Re: does seq2sparse or kmeans filter data ? I am losing data!

Posted by Phoenix Bai <ba...@gmail.com>.

Hi Jeff,

first of all, thank you for your response.

But unfortunately, I don`t think that is the cause. as I checked, there is
only one file part-m-00000 under directory clusteredPoints.
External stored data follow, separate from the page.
Relaxed structures: InOCl on MoSTe

In the stack, the two sheets are strained by up to about 3% to share a cell.

The stack (Cl16In16Mo12O16S12Te12), relaxed in r2SCAN+rVV10:
84
Lattice="8.8856 0 0 2.9175 13.072 0 0 0 26.5961" pbc="T T F"
S 6.991 0.359 6.997
S 1.311 1.449 6.996
S 4.515 2.538 6.997
S 7.72 3.628 6.997
S 2.04 4.717 6.998
S 5.245 5.806 6.999
S 8.45 6.894 6.998
S 2.77 7.983 6.996
S 5.973 9.073 6.995
S 9.178 10.164 6.994
S 3.498 11.253 6.995
S 6.703 12.343 6.997
Mo 0.002 0.008 8.468
Mo 3.207 1.096 8.469
Mo 6.412 2.185 8.468
Mo 0.732 3.275 8.469
Mo 3.936 4.364 8.47
Mo 7.141 5.454 8.471
Mo 1.461 6.544 8.47
Mo 4.666 7.632 8.469
Mo 7.871 8.721 8.465
Mo 2.19 9.81 8.464
Mo 5.395 10.901 8.464
Mo 8.6 11.992 8.466
Te 6.991 0.358 10.366
Te 1.313 1.448 10.366
Te 4.518 2.537 10.364
Te 7.721 3.627 10.364
Te 2.039 4.718 10.366
Te 5.244 5.807 10.368
Te 8.449 6.898 10.369
Te 2.77 7.988 10.366
Te 5.977 9.078 10.358
Te 9.18 10.165 10.353
Te 3.497 11.251 10.355
Te 6.701 12.34 10.362
Cl 4.754 0.172 13.99
Cl 8.448 1.804 13.987
Cl 3.261 3.439 13.987
Cl 6.957 5.073 13.988
Cl 1.767 6.705 13.988
Cl 5.463 8.336 13.992
Cl 9.163 9.972 13.997
Cl 3.976 11.61 13.996
In 0.311 0.17 15.788
In 4.007 1.805 15.786
In 7.703 3.438 15.786
In 2.515 5.072 15.785
In 6.212 6.704 15.786
In 9.909 8.339 15.787
In 4.719 9.973 15.788
In 8.417 11.609 15.788
O 2.159 0.987 16.422
O 5.855 2.621 16.423
O 9.552 4.255 16.422
O 4.363 5.889 16.423
O 8.06 7.523 16.423
O 2.871 9.157 16.423
O 6.568 10.791 16.422
O 10.265 12.426 16.422
O 4.753 0.17 17.155
O 8.45 1.804 17.154
O 3.261 3.438 17.154
O 6.957 5.072 17.155
O 1.769 6.706 17.154
O 5.465 8.341 17.155
O 9.162 9.974 17.156
O 3.973 11.608 17.156
In 6.601 0.987 17.802
In 1.412 2.621 17.801
In 5.109 4.255 17.802
In 8.806 5.889 17.802
In 3.617 7.522 17.802
In 7.314 9.157 17.801
In 11.01 10.791 17.802
In 5.822 12.425 17.802
Cl 2.158 0.987 19.586
Cl 5.855 2.621 19.586
Cl 9.553 4.255 19.586
Cl 4.363 5.889 19.587
Cl 8.06 7.523 19.586
Cl 2.871 9.156 19.586
Cl 6.569 10.791 19.586
Cl 10.265 12.425 19.587
Relaxed surfaces of MnTi3N4 (Pm-3m)

Miller indices refer to the conventional cell with roughly a = 4.2 Å. A slab's termination, or an adsorbate's site, needn't be the most stable one. Unless it was free, the lattice is the bulk crystal's, which may come from another functional.

A (100) slab (3 Mn, 12 N and 9 Ti atoms, net moment 11 μB), relaxed in r2SCAN with the first 8 atoms held:
24
Lattice="4.2261 0 0 0 4.2261 0 0 0 25.2733" pbc="T T F"
N 0 0 11.579
Ti 2.113 0 11.579
Ti 0 2.113 11.579
N 2.113 2.113 11.579
Mn 0 0 13.694
N 2.113 0 13.694
N 0 2.113 13.694
Ti 2.113 2.113 13.694
N 0 0 7.294
N 2.113 2.113 7.319
Ti 2.113 0 7.494
Ti 0 2.113 7.494
Mn 0 0 9.464
N 2.113 0 9.467
N 0 2.113 9.467
Ti 2.113 2.113 9.482
N 0 0 15.784
Ti 2.113 0 15.805
Ti 0 2.113 15.805
N 2.113 2.113 15.819
Ti 2.113 2.113 17.802
N 2.113 0 17.947
N 0 2.113 17.947
Mn 0 0 18.011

$ hadoop fs -ls /bmz/mahout/output/videotags-kmeans-clusters/clusteredPoints
Found 1 items
-rw-r-----   3 bmz dev      24608 2012-08-27 10:27
/bmz/mahout/output/videotags-kmeans-clusters/clusteredPoints/part-m-00000

so, what else could it be?
btw, since kmeans belongs to supervised learning, is it possible that it
take out some data to construct a training dataset?
just a guess and it seems unreasonable to do that.

Thanks

On Tue, Aug 28, 2012 at 12:39 AM, Jeff Eastman
<jd...@windwardsolutions.com>wrote:

> Offhand, I wonder why you are specifying only a single part-m-00000 file
> in your clusterdump step? If there are more than one part file (a usual
> case) then you might be missing some of the clustered points. If so, then
> using the directory instead might help:
>
> --pointsDir
> /group/tbdev/zhimo.bmz/mahout/**output/videotags-kmeans-**clusters/clusteredPoints
> \
>
>
>
>
> On 8/27/12 2:49 AM, Phoenix Bai wrote:
>
>> --pointsDir
>> /group/tbdev/zhimo.bmz/mahout/**output/videotags-kmeans-**
>> clusters/clusteredPoints/part-**m-00000
>> \
>>
>
>

Re: does seq2sparse or kmeans filter data ? I am losing data!

Posted by Jeff Eastman <jd...@windwardsolutions.com>.

Offhand, I wonder why you are specifying only a single part-m-00000 file 
in your clusterdump step? If there are more than one part file (a usual 
case) then you might be missing some of the clustered points. If so, 
then using the directory instead might help:

--pointsDir
/group/tbdev/zhimo.bmz/mahout/output/videotags-kmeans-clusters/clusteredPoints \

On 8/27/12 2:49 AM, Phoenix Bai wrote:
> --pointsDir
> /group/tbdev/zhimo.bmz/mahout/output/videotags-kmeans-clusters/clusteredPoints/part-m-00000
> \